This is the mail archive of the
gcc-patches@gcc.gnu.org
mailing list for the GCC project.
Re: PATCH RFC: Patches to speed up the demangler
On Sun, Dec 28, 2003 at 04:01:51PM -0500, Daniel Berlin wrote:
>
> On Dec 28, 2003, at 3:56 PM, Daniel Berlin wrote:
>
> >
> >On Dec 28, 2003, at 2:47 PM, Daniel Jacobowitz wrote:
> >
> >>On Sun, Dec 28, 2003 at 10:56:43AM -0800, Mark Mitchell wrote:
> >>>On Sat, 2003-12-20 at 12:16, Ian Lance Taylor wrote:
> >>>>I spent some time investigating how to speed up the new demangler,
> >>>>because it turns out to affect gdb startup time on C++ executables.
> >>>
> >>>I don't have anything bad to say about your patch, but I do think
> >>>that
> >>>the behavior you mention here is a bug in GDB. I noticed that ages
> >>>ago,
> >>>but have never done anything about it. GDB should lazily demangle
> >>>names; that would be much more scalable. In fact, I would keep an
> >>>LRU
> >>>cache of a few thousand such names; in a very big program, the memory
> >>>required to demangle all of the names may well be prohibitive.
> >>
> >>The issue seems to be a little more complex than that. Given "break
> >>foo", we need to find all the methods whose base name is foo - the
> >>most
> >>apparent way to handle the existing symbol table does not lend itself
> >>to a query of that sort without either demangling, or substantial
> >>hacks
> >>for each supported mangling, to guarantee that _Z3foo1a and _Z3foo1b
> >>hash to nearby locations.
> >
> >Uh, this is one of the things search trees excel at. libiberty has
> >an implementation of ternary search tree. Try it.
> >
> >You can simply insert all names, and map them to a linked list of
> >symbols with that name, and then use that list to see which ones are
> >approriate for the given context.
>
> I forgot to add the important part for mangled names:
> In addition, you can simply do a pattern search. Ternary search trees
> lend themselves to "a*b" type searches as well. So for "foo::bar" you
> just search for "*foo*bar" in the mangled name TST (or is that
> *bar*foo").
>
> I never got around to implementing the pattern searches for the TST,
> but i guess i could if it's useful.
>
> If you want it even faster, you could simply build a search tree based
> on an understanding of our mangling format so that we index all symbols
> containing given names on that name.
>
> IE when we see 3foo, we insert that symbol (regardless of the rest of
> the name) in the list attached to the tree for "foo".
>
> Then for foo::bar, you can simply do a search on foo, a search on bar,
> take the intersection, and go from there.
>
> This should trim the number of things you have to demangle.

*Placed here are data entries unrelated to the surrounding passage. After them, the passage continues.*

Relaxed structures from a DFT study of F on C's site at the Si core of the basal 90° Shockley partial in SiC (P63mc)

They can include metastable forms and reference structures, such as a clean host or a free molecule. Learned potentials proposed many of the starting structures, and made any amorphous part.

The defect in the dipole's cell (C447FSi448, charge +1), relaxed in r2SCAN:
896
Lattice="19.5527 -20.1928 -1.5565 17.7566 20.1928 1.5522 0 0 12.3107" pbc="T T T"
C 8.89 -5.505 -0.064
C 17.579 -17.966 -0.01
Si 19.372 -17.341 -0.006
C 19.454 -15.448 -0.008
Si 15.939 -14.796 -0.009
Si 21.244 -14.822 -0.01
C 15.969 -12.907 -0.011
C 21.284 -12.919 -0.012
Si 14.205 -12.278 -0.012
Si 19.513 -12.287 -0.011
Si 24.853 -12.309 -0.017
C 14.204 -10.405 -0.014
C 19.522 -10.394 -0.011
C 24.866 -10.396 -0.011
Si 12.429 -9.792 -0.016
Si 17.743 -9.766 -0.012
Si 23.085 -9.755 -0.01
Si 28.434 -9.764 -0.01
C 12.412 -7.919 -0.021
C 17.722 -7.873 -0.012
C 23.078 -7.842 -0.008
C 28.446 -7.833 0
Si 8.884 -7.354 -0.037
Si 14.171 -7.284 -0.014
Si 19.49 -7.241 -0.01
Si 24.86 -7.2 -0.005
Si 30.243 -7.22 -0.004
C 14.13 -5.407 -0.011
C 19.437 -5.349 -0.01
C 24.834 -5.285 -0.001
C 30.276 -5.307 0
Si 10.645 -4.888 -0.021
Si 5.411 -4.812 -0.021
Si 15.873 -4.749 -0.009
Si 21.201 -4.706 -0.01
Si 32.095 -4.699 0.002
Si 26.625 -4.631 0.048
C 10.653 -3.057 -0.011
C 5.492 -2.926 -0.019
C 15.772 -2.858 -0.003
C 21.083 -2.809 -0.015
C 32.185 -2.791 0.004
Si 13.986 -2.255 0
Si 3.793 -2.238 0.012
Si 19.259 -2.198 -0.01
Si 24.663 -2.123 -0.004
Si 30.41 -2.129 0.007
C 13.78 -0.367 0.024
C 19.045 -0.312 -0.008
C 36.012 -0.304 0.001
C 26.586 -2.685 0.128
C 4.056 -0.345 0.074
Si 5.933 0.244 0.124
Si 11.986 0.228 0.069
Si 27.258 0.38 0.436
Si 9.403 0.204 1.2
C 8.073 -3.028 1.362
Si 25.111 0.508 1.385
C 8.965 2.095 1.413
C 20.233 -17.979 1.536
C 22.12 -15.464 1.531
C 16.807 -15.432 1.529
Si 18.586 -14.807 1.529
Si 23.92 -14.85 1.523
C 13.325 -12.885 1.528
C 18.623 -12.911 1.528
C 23.954 -12.937 1.523
Si 16.857 -12.281 1.527
Si 22.179 -12.294 1.527
C 11.548 -10.414 1.523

OK, now I think I see where you're going with this. It's *foo*bar for
v3 and bar*foo* for v2, by the way. Your new suggestion is more
practical and matches what Ian's suggesting. I'd like to thank all
three of you for the suggestions; I'm working on a more immediate use
of mangled/demangled names in GDB (trying to obsolete
DW_AT_MIPS_linkage_name, which the new DW_AT_namespace support in GCC
will finally let us do) but after that's done I'll be back to this
problem.
Unless someone else wants to work on it of course :)
--
Daniel Jacobowitz
MontaVista Software Debian GNU/Linux Developer